Two nearly-transparent photos hang from the ceiling next to the entrance of the Knowledge Center’s first floor, the @One. The photos are the same — one has a negative filter — and feature three girls in an old-fashioned photograph peering solemnly into the camera. Students, employees and visitors walking through the doors examine the photos with mild intrigue as they scurry to their next destination.
These ghost-like photos are part of an exhibition called “Existence: Self Presence”, curated by Mahedi Anjuman. Anjuman is a graduate art student who practices interdisciplinary art mediums like sculpture, performance and video art. She also teaches Drawing 101 at the university. The exhibition she’s put together features art pieces spread throughout a hallway outside of the @One, and includes videos, projections, photography, drawings and even virtual reality.
“I was very conscious about this space”, she says, gesturing to the area outside the @One, “because it’s not very secure. Like, no guard and not a good camera. And I’m using a projector and all that. But altogether it’s not bad, it’s just in our planning.”

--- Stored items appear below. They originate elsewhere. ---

{"compound": "Al₄As₃Sb", "space_group": "I4̄2m, no. 121", "method": "HSE06", "calculated Eg [eV]": 1.80}
{"compound": "α-tantalum", "system": "(001) biaxial strain, ε = +1%", "method": "PBEsol", "remark": "doubtful", "phonon resistivity ρph perpendicular to c at room temperature [micro-ohm cm]": 13.15, "electron-phonon coupling strength λ": 0.957, "measured": "unstrained Ta (Im-3m): resistivity 13.1 μΩ cm (polycrystal, 293 K, handbook value), electron–phonon coupling constant 0.65"}
{"compound": "CdTi", "space_group": "P4/nmm, no. 129", "method": "PBE", "remark": "doubtful", "mean Fermi velocity ⟨vF⟩ [10⁵ m/s]": 3.584}
{"compound": "half-Heusler NiTiGe", "method": "PBEsol", "frequency of the lowest Γ-point optical mode (negative values denote imaginary frequencies) [cm-1]": 245.9, "mean high-frequency relative permittivity": 21.69, "lattice thermal conductivity at room temperature, averaged over x, y and z [W/m-K]": 24.50, "mean κ_lat of the monoisotopic crystal at room temperature [W/m-K]": 27.44, "n_avg (long-wavelength limit, mean over directions)": 4.657, "birefringence Δn (ne − no)": 0.000}
{"compound": "W2PdB2", "space_group": "Immm", "method": "PET-OMat-S (machine-learned potential)", "Hill shear modulus [GPa]": 119.6, "VRH-averaged elastic modulus E [GPa]": 316.0, "Poisson's ratio (Hill)": 0.321, "speed of sound (longitudinal, polycrystalline) [km s⁻¹]": 5.629, "polycrystalline transverse sound velocity [km s⁻¹]": 2.891, "Debye temperature (elastic) [K]": 427.1}
{"compound": "Sn₃SiO₈", "space_group": "Immm, no. 71", "method": "PBEsol", "incompressibility [GPa]": 205}
{"compound": "Ag₃RbCl₄", "space_group": "Pm3̄m, no. 221", "method": "LDA", "E_f [eV atom⁻¹]": -0.76}
{"compound": "Ba₂Cl₃F", "space_group": "Pn3̄m, no. 224", "method": "PBEsol", "density ρ [g cm⁻³]": 3.819, "average nearest-neighbor distance [Å]": 3.045, "cell parameter a [Å]": 7.033, "mean interatomic distance between fluorine and its 4 nearest neighbouring atoms [Å]": 3.045, "mean interatomic distance between chlorine and its 4 nearest neighbouring atoms [Å]": 3.045}
{"compound": "AlGaPSb", "space_group": "Pmm2, no. 25", "system": "under uniaxial strain of -3.6% in the [010] direction, other dimensions fixed", "method": "PBE+D3(BJ)", "E_strain [meV/atom]": 13.46, "uniaxial stress σ (positive in tension) [GPa]": -5.046}
{"compound": "SrGaSiH", "space_group": "P3m1", "system": "+1% biaxial strain in the (0001) plane", "method": "r2SCAN+D3(BJ)", "calculated Eg [eV]": 0.62}
{"compound": "Li₈Te₃S", "space_group": "Pm3̄m, no. 221", "method": "LDA", "electron effective mass [m_0]": 0.35}
{"compound": "zinc-blende AlAs", "space_group": "F-43m", "method": "PBEsol", "density ρ [g cm⁻³]": 3.694, "average nearest-neighbor distance [Å]": 2.459, "cell parameter a [Å]": 5.680, "mean distance between the aluminum site and the 4 closest atoms [Å]": 2.459, "measured": "density 3.76 g/cm³ (cubic, 300 K), a = 5.661 Å (zincblende, 298 K)"}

The idea behind the exhibition centers on philosophical ideas of self and what it means to exist. Inspired by René Descartes’ famous quote, “I doubt, therefore I think, therefore I am,” the exhibit aims to give different artistic perspectives on who we are, what existence is and what the point of life might be.
Anjuman has always been interested in existential philosophy, and explores it within her own art frequently. She was inspired to curate the exhibition after doing a midway show titled “Existence: My Name is You”. Several of her mentors attended in support, and later encouraged Anjuman to do another exhibition exploring the same philosophical ideology.
“They are in between teachers and friends,” she says. “All the video techniques, I learned all of it from Kyle [Weerheim], audio from Michelle [Rebaleati], Daniel [Fergus], all the time […] and I found them at all of my exhibitions. They always encourage me.”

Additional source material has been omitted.